Activity:
Search each line of the data for the word "cell"; copy every line where it is found.

Exercise materials:
————

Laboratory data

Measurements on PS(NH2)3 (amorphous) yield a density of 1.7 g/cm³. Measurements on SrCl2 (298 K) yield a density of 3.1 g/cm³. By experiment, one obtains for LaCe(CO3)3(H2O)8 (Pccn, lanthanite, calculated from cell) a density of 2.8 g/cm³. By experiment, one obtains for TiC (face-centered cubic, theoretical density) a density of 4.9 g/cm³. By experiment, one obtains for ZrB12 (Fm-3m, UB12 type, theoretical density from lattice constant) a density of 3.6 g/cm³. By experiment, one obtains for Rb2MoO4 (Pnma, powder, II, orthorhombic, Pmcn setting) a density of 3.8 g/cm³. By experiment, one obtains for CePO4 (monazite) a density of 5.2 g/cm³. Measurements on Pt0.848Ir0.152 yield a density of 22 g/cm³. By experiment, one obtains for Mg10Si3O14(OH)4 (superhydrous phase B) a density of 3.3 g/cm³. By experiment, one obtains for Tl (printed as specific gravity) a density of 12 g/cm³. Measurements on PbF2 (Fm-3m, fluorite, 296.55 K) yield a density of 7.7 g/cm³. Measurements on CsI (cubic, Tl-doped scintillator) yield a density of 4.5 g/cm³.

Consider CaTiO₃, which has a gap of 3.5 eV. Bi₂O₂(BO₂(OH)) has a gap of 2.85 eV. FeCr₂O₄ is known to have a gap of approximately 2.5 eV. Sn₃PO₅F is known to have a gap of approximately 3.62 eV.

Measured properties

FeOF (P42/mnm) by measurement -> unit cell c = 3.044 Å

————

Answer to the problem:
Measurements on PS(NH2)3 (amorphous) yield a density of 1.7 g/cm³. Measurements on SrCl2 (298 K) yield a density of 3.1 g/cm³. By experiment, one obtains for LaCe(CO3)3(H2O)8 (Pccn, lanthanite, calculated from cell) a density of 2.8 g/cm³. By experiment, one obtains for TiC (face-centered cubic, theoretical density) a density of 4.9 g/cm³. By experiment, one obtains for ZrB12 (Fm-3m, UB12 type, theoretical density from lattice constant) a density of 3.6 g/cm³. By experiment, one obtains for Rb2MoO4 (Pnma, powder, II, orthorhombic, Pmcn setting) a density of 3.8 g/cm³. By experiment, one obtains for CePO4 (monazite) a density of 5.2 g/cm³. Measurements on Pt0.848Ir0.152 yield a density of 22 g/cm³. By experiment, one obtains for Mg10Si3O14(OH)4 (superhydrous phase B) a density of 3.3 g/cm³. By experiment, one obtains for Tl (printed as specific gravity) a density of 12 g/cm³. Measurements on PbF2 (Fm-3m, fluorite, 296.55 K) yield a density of 7.7 g/cm³. Measurements on CsI (cubic, Tl-doped scintillator) yield a density of 4.5 g/cm³.
FeOF (P42/mnm) by measurement -> unit cell c = 3.044 Å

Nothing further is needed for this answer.